Holt sanctioned Treasury's monumental decision in February 1960 to remove virtually all import restrictions. The failure, however, to maintain strict fiscal and monetary control, and the preference for gradual measures to halt a speculative boom, led in November to another important decision which nearly reversed Holt's steady evolution to the top. He and the Reserve Bank of Australia announced a package of measures amounting to a 'credit squeeze' which drove the economy into a recession and saw unemployment rise to 131,000 by January 1962. On Treasury's advice, Holt argued against early remedial action on the expectation of a quick recovery and on the assumption that inflation was the real enemy. Complaining that the government had acted too late in disciplining the economy and too drastically when it did so, business turned on Holt, the treasury secretary Sir Roland Wilson and finally on Menzies himself.
As a result, the government just scraped back in the December 1961 elections and Holt's vote in Higgins fell by 6.5 per cent. Many Liberals and Liberal-supporting businessmen demanded his removal from the Treasury. Menzies insisted that the credit squeeze was a government decision, and so Holt survived. The prime minister, with the treasurer at his shoulder, sought to retrieve the situation by consulting with business leaders in February 1962 and implementing policies which, very slowly, helped the economy to recover. Holt carried some scars, and he looked nervously at the reaction to his subsequent budgets. In August 1963 he proudly told Sir Howard Beale that he had never received so many favourable private comments from businessmen, while noting that some held unreasonable expectations and accusing them of having studied no more deeply than newspaper editorials.
Holt and the economy kept out of any further serious trouble and the deputy whom Menzies always thought of as 'Young Harold' was the unanimous choice of the party room when 'the great white chief' announced his retirement in January 1966. There was no obvious alternative and the new prime minister, who took office on Australia Day, could boast that he got there without stepping over a dead body. The 'son' had taken over from the 'father', Menzies declared the country to be in good hands, and there was an eagerness in the press and political circles to see if he could make his own mark.
Making only two immediate ministerial changes—both caused by retirements—Holt promoted in Dame Annabelle Rankin the first woman to hold a portfolio in a Federal ministry and in Malcolm Fraser a future prime minister. He did, however, signal a new style by acting more as chairman of a committee, by including the press in his overseas tours and being solicitous to their needs, and by presenting himself in an open and informal manner. The now silver-haired, still fit and good-looking prime minister, photographed in a wetsuit alongside his three bikini-clad daughters-in-law, looked the perfect choice to carry the Liberal Party into and beyond the 'Swinging Sixties'.

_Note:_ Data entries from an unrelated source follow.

Surrogate-model predictions

## monoclinic HfO2, one La atom in place of a host Hf atom next to a single F atom replacing O
ML-HSE06 results
binding energy for all-neutral constituents: 5.35 eV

Estimated by a model fitted to DFT

P-6m2 TaN(10-10) on Pnma BaH2(100) / ML-predicted r2SCAN+rVV10 (remark: this method failed a lab check: work of separation) / separation work: 1.29 J m-2
cubic BaNbO3(100)/rhombohedral RbHoS2(0001) stack / ML-predicted r2SCAN+rVV10 (remark: this method failed a lab check: work of separation) / separation work: 0.49 J m-2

One substantial change occurred in March 1966 when Holt's government introduced the most significant modifications (until then) in the White Australia policy, lowering the requirements for non-European entry, residency and citizenship. The reforms reflected his determination to bring Australia closer to Asia. He made several trips to the region in 1966-67, visiting neutrals as well as friends. His personal style of diplomacy led him into mistakes and risks, such as the decisions to open an Australian embassy in Taiwan and to invite Air Vice Marshal Nguyen Cao Ky, prime minister of the Republic of (South) Vietnam, to visit Australia. Yet, as Gough Whitlam, the leader of the Opposition, pointed out in March 1968: '[h]e made Australia better known in Asia and he made Australians more aware of Asia than ever before'.
This awareness was fostered by the Vietnam War. Inheriting Australia's involvement in the defence of South Vietnam, Holt enthusiastically extended the April 1965 military commitment of 1500 personnel to 8000 in October 1967, and kept urging the Americans to send more forces and to maintain the bombing of the Democratic Republic of (North) Vietnam. He believed that the conflict resulted from China's thrust into South East Asia, that Australians were fighting to repel aggression and to honour treaty obligations, and that the Asian dominoes would fall if South Vietnam collapsed, thereby endangering Australia. Holt also accepted that Britain's impending withdrawal east of Suez meant Australia must secure the effective presence of the U.S.A. in Asia and the Pacific. An increased armed involvement in South Vietnam seemed the appropriate insurance premium.
Holt's personal plunge into the war was also fired by what Zara called 'Harry's most spectacular friendship' with the American president Lyndon Johnson. His off-the-cuff remark at the White House in July 1966—assuring Johnson that a staunch friend would go 'all the way with L.B.J.'—occasioned him embarrassment back home, yet, for Holt, an expression of loyalty did not denote servility. Rather, it reflected the genuine, whole-hearted and unsparing relationship between two men who shared many characteristics, and who fortified each other in the face of growing domestic criticism of the war. This hostility distressed Holt without affecting his resolve and its impact was eased when Johnson visited Australia in October 1966, one month before Federal elections which Holt won with a record majority.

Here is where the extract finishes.